Pakistan launches crackdown against sectarian militants in southwest – Metro US

Pakistan launches crackdown against sectarian militants in southwest

By Gul Yousafzai

QUETTA, Pakistan (Reuters) – Pakistani forces killed three militants at the start of a crackdown on sectarian militant group in the southwestern province of Baluchistan, officials said on Thursday, following a spate of attacks targeting security forces.

The extremist Sunni Muslim group Lashkar-e-Jhangvi (LeJ), whose roots are in Punjab province, claimed responsibility for gunning down four policemen on Tuesday and four soldiers of the paramilitary Frontier Corps in the city of Quetta on Wednesday.

A spokesman for the paramilitary Frontier Corps said the government had decided to launch an armed operation against LeJ at a late night meeting on Wednesday.

“Three terrorists belonging to LeJ have been killed in an armed clash with Frontier Corps and intelligence personnel,” said Khan Wasey, the spokesman for the paramilitary force.

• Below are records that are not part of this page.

ML-r²SCAN+U gives a neutral Ti vacancy in NiO₈Sr₄Ti (Cmmm, orthorhombic) (Ti-rich chemical potentials) an E_form of 14.13 eV.
ML-DFT-r2SCAN gives a neutral O vacancy in Ge₃O₈Ti (I4̄2m, tetragonal) (O-rich chemical potentials) an E_form of 3.75 eV.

# Output of a DFT surrogate for possibly hypothetical materials

| compound | space group | theory | conduction spin splitting [meV] |
|---|---|---|---|
| C18H10Br2N2O2S | C2/c, No. 15 | ML-r²SCAN + SOC | 0 |
| FrK4H5 (francium potassium hydride) | C2/m, No. 12 | ML-r²SCAN + SOC | 0 |
| Cs2Rb2HgSb2 | P212121 | ML-r²SCAN + SOC | 0 |
| CsPoSe3 | P21/c, No. 14 | ML-r²SCAN + SOC | 0 |
| ordered Mg0.25Hg0.75As4 | P21, No. 4 | ML-r²SCAN + SOC | 0 |
| Rb2(SeH)I | P21/m, No. 11 | ML-r²SCAN + SOC | 0 |
| Na5AgSb2 | R-3m | ML-r²SCAN + SOC | 0 |
| Rb3Pb2F7 (rubidium lead fluoride) | I4/mmm, No. 139 | ML-r²SCAN + SOC | 0 |
| YHTe | P-6m2, No. 187 | ML-r²SCAN + SOC | 0 |
| BaMoO4 | P21/c | ML-r²SCAN + SOC | 0 |
| C33H24O4 | P1, No. 1 | ML-r²SCAN + SOC | 0 |
| La5H9ClS5Rh | P2/m, No. 10 | ML-r²SCAN + SOC | 0 |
Neural-network predictions for possibly hypothetical materials:

[ML-r2SCAN] LaLuMgIn in F-43m: resistivity at 300 K = 46.4 μΩ cm
[ML-r2SCAN] Ti₂VMo₂ in R-3m: bulk modulus = 171 GPa
[ML-r²SCAN+rVV10] bilayer of Ta₂NiS₆ (remark: this method failed a lab check): work of separation = 0.328 J/m²
[ML-HSE06] CoZr₃Se₆ in R-3: predicted band gap = 0.00 eV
At the ML-r2SCAN+rVV10 level, the interface between CuAu(101) and AlF$_3$(10$\bar{1}$0) (remark: this method failed a lab check) shows a work of separation of 0.2 J m⁻².
At the ML-r2SCAN+rVV10 level, the interface between Au(111) and B-ended VB$_2$(0001) (remark: this method failed a lab check) shows a work of separation of 2.3 J m⁻².
According to ML-r2SCAN+rVV10, Cu(111) on LiF(001) (rock salt structure) (remark: this method failed a lab check) has a work of separation of 0.4 J m⁻².
At the ML-r2SCAN+rVV10 level, the interface between Au(111) and Na$_2$O(111) (remark: this method failed a lab check) shows a work of separation of 0.7 J m⁻².
At the ML-r2SCAN+rVV10 level, the interface between Cu(001) and BaWO$_4$(001) (remark: this method failed a lab check) shows a work of separation of 0.6 J m⁻².
At the ML-r2SCAN+rVV10 level, the interface between Os(0001) and Pd-ended PdCoO$_2$(0001) (remark: this method failed a lab check) shows a work of separation of 5.3 J m⁻².
At the ML-r2SCAN+rVV10 level, the interface between Ni(001) and HfC(001) (remark: this method failed a lab check) shows a work of separation of 3.4 J m⁻².
According to ML-r2SCAN+rVV10, the interface between Y(0001) and Li$_2$O(111) (remark: this method failed a lab check) has a work of separation of 0.7 J m⁻².
At the ML-r2SCAN+rVV10 level, the interface between Au(111) and LaGaO$_3$(120) (remark: this method failed a lab check) shows a work of separation of 0.8 J m⁻².
According to ML-r2SCAN+rVV10, the interface between Ag(111) and WB(112) (remark: this method failed a lab check) has a work of separation of 2.4 J m⁻².
At the ML-r2SCAN+rVV10 level, the interface between CuAu(101) and N-ended Ti$_3$AlN(001) (remark: this method failed a lab check) shows a work of separation of 2.6 J m⁻².
According to ML-r2SCAN+rVV10, the interface between NiAl(110) and CeO$_2$(110) (remark: this method failed a lab check) has a work of separation of 1.7 J m⁻².
According to ML-r2SCAN+rVV10, Ba(110) on TaN(110) (rock salt structure) (remark: this method failed a lab check) has a work of separation of 2.2 J m⁻².
According to ML-r2SCAN+rVV10, the interface between Rh(111) and Sn-ended Zr$_2$SnC(0001) (remark: this method failed a lab check) has a work of separation of 3.9 J m⁻².
At the ML-r2SCAN+rVV10 level, Re(0001) on HfO2(210) (polar orthorhombic hafnia structure) (remark: this method failed a lab check) shows a work of separation of 1.6 J m⁻².
According to ML-r2SCAN+rVV10, the interface between CuPd(110) and MoN-ended MoN(11$\bar{2}$0) (remark: this method failed a lab check) has a work of separation of 3.2 J m⁻².
At the ML-r2SCAN+rVV10 level, Pd(001) on O-ended PtCoO2(0001) (delafossite structure) (remark: this method failed a lab check) shows a work of separation of 2.8 J m⁻².
According to ML-r2SCAN+rVV10, the interface between Au(001) and AlN(10$\bar{1}$0) (remark: this method failed a lab check) has a work of separation of 1.9 J m⁻².
According to ML-r2SCAN+rVV10, Pt(111) on Cu2O(111) (cuprite structure) (remark: this method failed a lab check) has a work of separation of 2.1 J m⁻².
According to ML-r2SCAN+rVV10, CuZn(110) on MgF2(110) (rutile structure) (remark: this method failed a lab check) has a work of separation of 0.5 J m⁻².
At the ML-r2SCAN+rVV10 level, the interface between Pb(111) and CaTiO$_3$(001) (remark: this method failed a lab check) shows a work of separation of 0.5 J m⁻².
At the ML-r2SCAN+rVV10 level, the interface between RuAl(110) and MgF$_2$(110) (remark: this method failed a lab check) shows a work of separation of 0.6 J m⁻².
At the ML-r2SCAN+rVV10 level, Pd(111) on MgF2(110) (rutile structure) (remark: this method failed a lab check) shows a work of separation of 0.6 J m⁻².
According to ML-r2SCAN+rVV10, the interface between Sb(0001) and WO$_3$(001) (remark: this method failed a lab check) has a work of separation of 0.4 J m⁻².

Task: estimate the ML-r2SCAN+rVV10 result for K2NaZn4InF12 (Imm2).
Answer: mean electron mass 0.90 electron masses

Q: What does ML-r2SCAN with hybrid band edges give for amorphous La0.7Er0.3O1.5 on 4H-SiC (remark: a learned potential made the glass; this method failed a lab check; 4f levels left out)?
A: The electron barrier is 0.01 eV.

Q: What does ML-PBEsol give for In<sub>2</sub>FeP<sub>2</sub> (P4/mbm, No. 127)?
A: The energy of formation is -0.12 eV per atom.

Task: estimate the ML-r2SCAN with HSE06 band edges result for Zr on Pr's site in LiPrO2 (P21/c) (in the growth that favours it most) (remark: further charges may be stable).
Answer: formation energy with Fermi level in mid gap -0.32 eV

Q: What does ML-r2SCAN+rVV10 give for lanthanum hafnium titanium oxide glass (Hf/(La+Hf+Ti) = 0.38, Ti/(La+Hf+Ti) = 0.05) (remark: a learned potential made the glass)?
A: The formation energy is -3.75 eV/atom.

Task: estimate the ML-r2SCAN+rVV10 result for silicon phosphorus zirconium oxide glass (P/(Si+P+Zr) = 0.35, Zr/(Si+P+Zr) = 0.28) (remark: a learned potential made the glass).
Answer: density 3.07 g/cm³

Q: What does ML-r2SCAN+U give for TiFe<sub>4</sub>Bi<sub>4</sub>CaO<sub>15</sub> (Cm, No. 8)?
A: The mean electron mass is 4.7 electron masses.

Task: estimate the ML-r2SCAN+rVV10 result for the FeBaO<sub>3</sub> (100) surface (Pm-3m, No. 221).
Answer: work function 4.54 eV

Machine-learning estimates for possibly hypothetical materials (not simulated directly):

With ML-r2SCAN meta-GGA, we obtain for Zn as a dilute alloying solute in Cu a ΔH_sol (elemental solute reference) of -0.26 eV. With ML-r2SCAN+U, we obtain for BiFeO(SbO4) [P-1] an E_f of -1.53 eV atom⁻¹.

compound  theory  remark  separation energy per unit area [J/m^2]
double-layer NaPH2O2  ML-r2SCAN+rVV10  this method failed a lab check  0.175
double-layer CrTaS4  ML-r2SCAN+rVV10  this method failed a lab check  0.322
CuCd3InS5 (space group P1), neutral S vacancy, S-rich
functional: ML-HSE06+D3
E_f: 2.48 eV

GdIn3O6 (space group Pca21), neutral O vacancy, O-rich
functional: ML-DFT-r2SCAN
E_f: 4.06 eV

Ba3ScCoBiO7 (space group Pm-3, #200), neutral Sc vacancy (VSc), Sc-rich growth conditions
functional: ML-DFT-r2SCAN
E_f: 10.06 eV

BaPd3Si5 (space group R3m, #160), neutral Ba vacancy (VBa), Ba-rich growth conditions
functional: ML-DFT-r2SCAN
E_f: 3.42 eV

Bi3CuSi2O11 (space group Pnnn), neutral O vacancy, O-rich
functional: ML-DFT-r2SCAN
E_f: 0.26 eV

CsZn4(BO3)3 (space group P2/c, #13), neutral O vacancy (VO), O-rich growth conditions
functional: ML-DFT-r2SCAN
E_f: 5.00 eV

CuSCN (space group R3m, #160), neutral S vacancy (VS), S-rich growth conditions
functional: ML-DFT-r2SCAN
E_f: 1.55 eV

ZrCoGa5 (space group P4/mmm, #123), neutral Zr vacancy (VZr), Zr-rich growth conditions
functional: ML-DFT-r2SCAN
E_f: 1.86 eV

Na8TaNb7O24 (space group R3), neutral Nb vacancy, Nb-rich
functional: ML-DFT-r2SCAN
E_f: 13.92 eV

Cu4Ti3O8 (space group R32, #155), neutral O vacancy (VO), O-rich growth conditions
functional: ML-DFT-r2SCAN
E_f: 4.34 eV

LaScHfPt2 (space group I-4m2, #119), neutral Pt vacancy (VPt), Pt-rich growth conditions
functional: ML-DFT-r2SCAN
E_f: 3.78 eV

TiNb2Ge2 (space group P4/mbm), neutral Ge vacancy, Ge-rich
functional: ML-DFT-r2SCAN
E_f: 2.68 eV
According to ML-r²SCAN, an isolated Sc solute atom in body-centered cubic V has a heat of solution from its element of 1.41 eV.

At the ML-r²SCAN level, an isolated Ru solute atom in fcc Pd shows a heat of solution from its element of 0.49 eV.

According to ML-r²SCAN, an isolated Sc solute atom in fcc Ag has a heat of solution from its element of -0.50 eV.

Estimates, from a fitted model

pretty sure the ML-estimated polycrystalline Young's modulus of GeRh3 is 216 GPa
Subject: Im-3m Fe0.95Ni0.05 ML-estimated tensile modulus
Hi, the value is 193 GPa.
Estimates, from a fitted model

Columns: ML-estimated temperature of fusion [K]; ML-estimated enthalpy of formation [eV/atom]
Al1 Ba2 Ho1 Se5 | 1594, -1.96
Ag1 Cs3 I6 Ni1 | 707, -1.06
Ir4 La3 | 1743, -0.68
B1 Si1 | 1546, -0.07
C$_{5.7}$Gd$_{0.3}$Cl$_4$O$_2$ | 615, -0.49
Cl4 S1 | 254, -0.30
Sb$_{1.8}$Yb$_{0.2}$S$_3$ | 905, -0.44
Cr1 Cu1 O2 S6 | 707, -0.58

Values estimated by a neural network (not calculations)

At the ML-DFT (r2SCAN) level, the (011) surface plane of ScLiSe (Pnma) shows a specific surface energy of 0.65 J m⁻².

compound; functional; remark; reversible work of separation per unit interface area [J m-2]
bilayer IrSe2; ML-r2SCAN+rVV10; this method failed a lab check; 0.612
PbBi2Te2S2 (2L); ML-r2SCAN+rVV10; this method failed a lab check; 0.291
Ta2AgSe4 (2L); ML-r2SCAN+rVV10; this method failed a lab check; 0.400
AgNbI6 (2L); ML-r2SCAN+rVV10; this method failed a lab check; 0.244
bilayer PtNb; ML-r2SCAN+rVV10; this method failed a lab check; 0.418
bilayer NaSnAsO3F(OH); ML-r2SCAN+rVV10; this method failed a lab check; 0.538
YCl3 (2L); ML-r2SCAN+rVV10; this method failed a lab check; 0.149
YTe3 (2L); ML-r2SCAN+rVV10; this method failed a lab check; 0.380
CrNiSe4 (2L); ML-r2SCAN+rVV10; this method failed a lab check; 0.430
ZnAl2S4 (2L); ML-r2SCAN+rVV10; this method failed a lab check; 0.449
bilayer CrCu2S4; ML-r2SCAN+rVV10; this method failed a lab check; 0.321
RhBr3 (2L); ML-r2SCAN+rVV10; this method failed a lab check; 0.227
PtAsSe (2L); ML-r2SCAN+rVV10; this method failed a lab check; 0.465
Mn2SbTe2 (2L); ML-r2SCAN+rVV10; this method failed a lab check; 0.441
TaFeTe2 (2L); ML-r2SCAN+rVV10; this method failed a lab check; 0.361
YI3 (2L); ML-r2SCAN+rVV10; this method failed a lab check; 0.171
Estimates, from a fitted model

ML-estimated bandgap [electron volts]:
Zn$_3$CuGeS$_6$: 2.5
Mo$_{0.82}$W$_{0.18}$S$_{0.13}$Se$_{1.87}$: 1.6
YPrCuS3: 1.8
Cd$_3$As$_{0.4}$P$_{1.6}$: 0.41
Cu$_{1.96}$Zn$_{0.99}$Ge$_{0.28}$Si$_{0.222}$S$_{0.518}$Se$_4$: 1.4
Ba$_{3.88}$Mg$_{0.12}$NaAl$_5$Se$_{12}$: 3.2
Ba$_{1.75}$InGaPb$_{0.25}$O$_5$ (Imma, orthorhombic): 3.3
HAsO$_2$: 4.8
GdK$_3$La$_2$O$_6$: 5.0
CoNa2O4Si: 3.7
Hf$_{0.95}$Sn$_{0.05}$S$_2$: 1.9
MnFe(SO$_3$)$_2$: 3.4
CaSe$_{0.2}$S$_{0.8}$: 4.2
Be$_{0.8}$Ca$_{0.2}$ReH$_9$: 4.6
KMn$_3$H$_3$S$_2$O$_9$: 4.7
Te$_{0.9}$Se$_{0.1}$: 0.47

Estimates, from a fitted model

# ML-estimated enthalpy of formation from the elements [eV per atom]; ML-estimated volume per atom [Å³]; ML-estimated Hill shear modulus [GPa]; ML-estimated Young's modulus [GPa]; ML-estimated thermal expansion coefficient α [ppm/K]
BiNb3O9 -2.52 12.86 63 157 6.7
CrO4Zn -1.72 12.48 38 98 10.3
Lu5Pd3 -0.78 22.7 23 65 14.0
Br21Os3Rb7Sr -1.28 32.9 5.8 15.3 34.5
SrBN -1.06 15.52 43 107 11.3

Values estimated by a neural network for known or invented materials (not first-principles results)

We ran ML-r2SCAN meta-GGA on amorphous Hf₀.₃₉Ta₀.₃₂Al₀.₂₉O₂.₀₁₅ (remark: a learned potential made the glass) and found that its static dielectric constant is 16.

When W2Be3Si (P2/m) is calculated with ML-r2SCAN meta-GGA, the bulk modulus is 228 GPa.

When Cu1 Pa2 S2 (R-3m) is calculated with ML-r2SCAN+rVV10, the predicted band gap is 0.0 eV.

When Fe9 Ga6 Li3 P2 (P1) is calculated with ML-r2SCAN, quasi-harmonic to first order, the mean linear thermal expansion at 300 K by r2SCAN is 15 10⁻⁶/K.

When amorphous Zn₀.₅₈Al₀.₄₂O₁.₂₁ is calculated with ML-r2SCAN meta-GGA (remark: a learned potential made the glass), the static dielectric constant is 10.

We ran ML-r2SCAN meta-GGA on CrSi on GaN(10-10) and found that its interface energy is 2.2 J/m².

We ran ML-HSE06 hybrid DFT on Zn3BeO4 (Pmn21) and found that its electronic permittivity is 3.5.

We ran ML-r2SCAN and r2SCAN+rVV10 on Ba1 Ca1 Mg1 Te3 (Cmcm) and found that its electronic permittivity is 5.9.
non-crystalline C$_{29}$H$_{45}$O$_{8}$Te$_{18}$ (2.336 g/cc) / ML-r2SCAN+rVV10 (remark: a learned potential made the glass) / Young modulus: 92 GPa
amorphous Ag44Sb27Se29 / ML-r2SCAN+rVV10 (remark: a learned potential made the glass) / Young modulus: 36.6 GPa
non-crystalline Ge$_{16}$P$_{80}$Te$_{4}$ / ML-r2SCAN+rVV10 (remark: a learned potential made the glass) / Young modulus: 39.4 GPa
amorphous S46Si54 / ML-r2SCAN+rVV10 (remark: a learned potential made the glass) / Young modulus: 33.3 GPa
a-Ir$_{0.9}$Zr$_{0.1}$ / ML-DFT-r2SCAN (remark: a learned potential made the glass; the modulus is about 15% above a fully relaxed glass's) / Young modulus: 180 GPa
non-crystalline Ti$_{0.61}$Al$_{0.27}$Sc$_{0.12}$O$_{1.805}$ / ML-r2SCAN+rVV10 (remark: a learned potential made the glass) / Young modulus: 135 GPa
non-crystalline B$_{12}$Ga$_{5}$Sb$_{13}$Se$_{70}$ / ML-r2SCAN+rVV10 (remark: a learned potential made the glass) / Young modulus: 18.5 GPa
non-crystalline Ta$_{0.57}$La$_{0.31}$Si$_{0.12}$O$_{2.13}$ / ML-r2SCAN+rVV10 (remark: a learned potential made the glass) / Young modulus: 83 GPa
non-crystalline Ga$_{0.42}$Ti$_{0.39}$Al$_{0.19}$O$_{1.695}$ / ML-r2SCAN+rVV10 (remark: a learned potential made the glass) / Young modulus: 120 GPa
non-crystalline AlO$_{x}$N$_{y}$ (N/(N+O) = 0.79) / ML-r2SCAN+rVV10 (remark: a learned potential made the glass) / Young modulus: 224 GPa
non-crystalline La$_{0.57}$Si$_{0.43}$O$_{1.715}$ / ML-r2SCAN+rVV10 (remark: a learned potential made the glass) / Young modulus: 77 GPa
amorphous Fe74Cr26 oxide / ML-r2SCAN+rVV10 (remark: a learned potential made the glass) / Young modulus: 88 GPa
amorphous Al50Si27Ba23 oxynitride with 19% N / ML-r2SCAN+rVV10 (remark: a learned potential made the glass) / Young modulus: 90 GPa
amorphous Si95Ca5 oxynitride with 67% N / ML-r2SCAN+rVV10 (remark: a learned potential made the glass) / Young modulus: 189 GPa
amorphous Nb88Ba10Zr2 oxynitride with 30% N / ML-r2SCAN+rVV10 (remark: a learned potential made the glass) / Young modulus: 99 GPa
non-crystalline Ge$_{73}$N$_{27}$ (2.362 g/cc) / ML-r2SCAN+rVV10 (remark: a learned potential made the glass) / Young modulus: 110 GPa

Within ML-r2SCAN+D3, Te0.42S0.27Ge0.22Ga0.09 glass (remark: a learned potential made the glass) is found to have a formation energy of -0.17 eV/atom. amorphous La53Si31Al16 oxynitride with 8% N was studied in ML-r2SCAN (remark: a learned potential made the glass), where its formation energy equals -3.26 eV/atom. Within ML-r2SCAN, amorphous Ta49Si32Al16Sc3 oxynitride with 40% N (remark: a learned potential made the glass) is found to have a formation energy of -2.13 eV/atom. amorphous Ge33Ga10As5Te52 was studied in ML-r2SCAN+D3 (remark: a learned potential made the glass), where its formation energy equals -0.01 eV/atom.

- orthorhombic CoAg2 (space group Cmcm, No. 63): ML-r²SCAN (remark: probably metallic, and in good metals electrons carry most of the heat) amorphous limit of the lattice thermal conductivity 0.715 W/(m K)
- Sr4CrN4 (space group Pnma): ML-r2SCAN shifted to the HSE06 gap n at 589 nm 2.70
- ε-GaSe(0001)/RbYS2(10-14): ML-r2SCAN+rVV10 dipole-induced potential shift at the interface 0.18 eV
- orthorhombic Ba2CaMg2H2F14 (space group Immm, No. 71): ML-r²SCAN F_vib(50 K) 66.1 meV/atom
- trigonal CaMg2Sb2 (0001) (space group P-3m1, No. 164): ML-r2SCAN+rVV10 scalar surface stress ½ Tr f (positive if tensile) 0.28 N/m
- triclinic Cs2HgCuH6 (space group P1, No. 1): ML-r²SCAN energy offset ΔE to the next same-spin valence band 0.466 eV
- orthorhombic Cs4Cd3Cl10 (space group Cmmm, No. 65): ML-r2SCAN+rVV10 shifted to the HSE06 gap direct optical absorption coefficient α at λ = 589 nm 0.0 per μm
- orthorhombic B5P3Se3 (space group Pmm2, No. 25): ML-r2SCAN shifted to the HSE06 gap direct-transition absorption onset at α = 10 × 10⁴ cm⁻¹ 3.98 eV
- monoclinic Mg3O2F2 (space group P21/c, No. 14): ML-r²SCAN F_vib(200 K) 61.8 meV/atom
- orthorhombic Al3AsP2 (space group Cmc21, No. 36): ML-r²SCAN universal anisotropy index A^U 0.226
- rhombohedral In2Ni6Sn12Pd8Au13 (space group R-3m, No. 166): ML-r²SCAN bulk modulus 122 GPa
- monoclinic Ca8MgCd3As4Se6 (space group Pm, No. 6), neutral arsenic vacancy: ML-r2SCAN+rVV10 change in total cell magnetization due to one vacancy 0.808 μ_B
- KRh4In5 (space group P4/nmm): ML-r²SCAN reflectivity at 650 nm 55.2 %
- orthorhombic Sn8Te3As4Se5 (space group Pna21, No. 33): ML-r2SCAN+rVV10 shifted to the HSE06 gap long-wavelength index of refraction 4.03
- tetragonal ScSnWO6 (space group P42nm, No. 102): ML-PBEsol+U largest squared electromechanical coupling coefficient for thickness vibration 0.11 %
- ScAuGa11 (space group C2/m): ML-r²SCAN ε″(633 nm) 34.2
1. C2/m TaAs2(20-1) on R-3m Bi2Se3(0001): ML-r2SCAN+rVV10 with HSE06 band edges (remark: this method failed a lab check) electron Schottky barrier -0.63 eV
2. CuF7GaLi2 in No. 15, Cu_Ga–Ga_Cu double antisite, charge: 0: ML-r²SCAN formation energy of a close antisite pair 0.40 eV
3. CoMo3 (1 0 2) surface in No. 123: ML-r²SCAN surface energy per unit area 2.93 J m⁻²
4. ordered Bi2Se1.5S1.5 in No. 160: ML-r2SCAN+rVV10 average lattice thermal conductivity κ_L at 300 K without isotope scattering (Boltzmann transport equation, r2SCAN) 1.87 W m⁻¹ K⁻¹
5. BrDyI3In in No. 14: ML-r2SCAN+rVV10 hole effective mass m_p* 1.28 m0
6. P4SiSnZn2 in No. 82, Pd substitutional on Sn (Pd_Sn): ML-r2SCAN with HSE06 band edges (remark: further charges may be stable) (0/−1) CTL above the VBM 0.84 eV
7. HfNbTe4 in No. 10, Te_Nb–Nb_Te double antisite, charge: 0: ML-r²SCAN formation energy of a close antisite pair 3.72 eV
8. Pt (111)/lithium niobate-structured LiTaO3 (10−10) stack: ML-r2SCAN+rVV10 with HSE06 band edges electron Schottky barrier 2.26 eV
9. Ni3Sn4 deposited on Si (001), with segregated Ir: ML-r²SCAN interfacial energy γ 0.50 J m⁻²
10. fcc Pt, single indium impurity atom: ML-r²SCAN E_sol relative to the pure solute element -1.69 eV
11. 1L PtSe2/TiN (100) interface: ML-r2SCAN+rVV10 with HSE06 band edges (remark: this method failed a lab check) electron Schottky barrier 0.49 eV
12. CoCuIr2La8 in No. 10: ML-r²SCAN E_f -0.33 eV atom⁻¹
13. CsB3S5 in P212121, neutral S vacancy, S-rich: ML-r2SCAN+rVV10 formation energy 2.52 eV
14. LaV2O4 in I41/a: ML-r²SCAN average linear thermal expansivity at T = 300 K 6.5 ×10⁻⁶ K⁻¹
15. C2O2Tl in No. 12, C vacancy (V_C): ML-HSE06 (remark: further charges may be stable) (+1/0) CTL above the VBM 0.60 eV
16. double-layer V2Te3: ML-r2SCAN+rVV10 (remark: this method failed a lab check) work of separation 0.343 J m⁻²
ML-r2SCAN gives tetragonal LiBe$_7$Sn$_8$As$_{16}$ (space group I-4, No. 82) a plasma energy ħω_p of 2.15 eV.
ML-r2SCAN predicts that orthorhombic Ni$_3$Ir$_{12}$Pd$_8$W$_2$ (space group Immm, No. 71) has a plasma energy ħω_p of 3.89 eV.
ML-r2SCAN predicts that tetragonal La$_4$Al$_2$Ag$_2$GeIr$_6$ (space group P4/mmm, No. 123) has a plasma energy ħω_p of 3.24 eV.
ML-r2SCAN+rVV10 gives monoclinic MnV$_2$ZnCr$_2$Te$_8$ (space group P2, No. 3) a plasma energy ħω_p of 0.91 eV.
ML-r2SCAN+rVV10 gives orthorhombic Sn$_3$AsS$_2$ (space group Immm, No. 71) a plasma energy ħω_p of 4.53 eV.
ML-r2SCAN predicts that orthorhombic Y$_2$Hf$_2$ScRu$_3$ (space group Pca2$_1$, No. 29) has a plasma energy ħω_p of 2.80 eV.
ML-r2SCAN gives rhombohedral Ru$_3$Se$_3$O$_4$ (space group R-3m, No. 166) a plasma energy ħω_p of 2.32 eV.
ML-r2SCAN gives Zr5Zn3Ag10Pt3 (space group Pnma) a plasma energy ħω_p of 2.58 eV.
ML-r2SCAN gives Ni5Cu2Sn (space group I4/mmm) a plasma energy ħω_p of 3.93 eV.
ML-r2SCAN gives orthorhombic Zr$_6$Ni$_5$Tl (space group Immm, No. 71) a plasma energy ħω_p of 3.26 eV.
ML-r2SCAN predicts that orthorhombic LaNi$_2$Al$_3$ (space group Cmcm, No. 63) has a plasma energy ħω_p of 3.12 eV.
ML-r2SCAN predicts that VCr5Si2 (space group P-3m1) has a plasma energy ħω_p of 3.30 eV.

He said the killings took place during a search operation in the early hours of Thursday.

Last year, police killed the leader of the LeJ, Malik Ishaq, signaling a shift in the Pakistani government’s strategy for dealing with the group.

Baluchistan chief minister Sananullah Zehri condemned the killing of the policemen and soldiers and said “strict actions would be launched against terrorists and their supporters”.

Baluchistan is Pakistan’s poorest and least developed province and has suffered a long-running separatist violence.

Ethnic Baluch activists and human rights groups accuse the military of carrying out a campaign of kidnapping, torture and extrajudicial killing against suspected separatists, and a security measures have severely limited freedom of movement in the province.

Pakistan and China are developing multi-billion-dollar energy and infrastructure projects in the sparsely populated region as part of a plan to create a corridor stretching from the Arabian Sea to China’s Xinjiang region.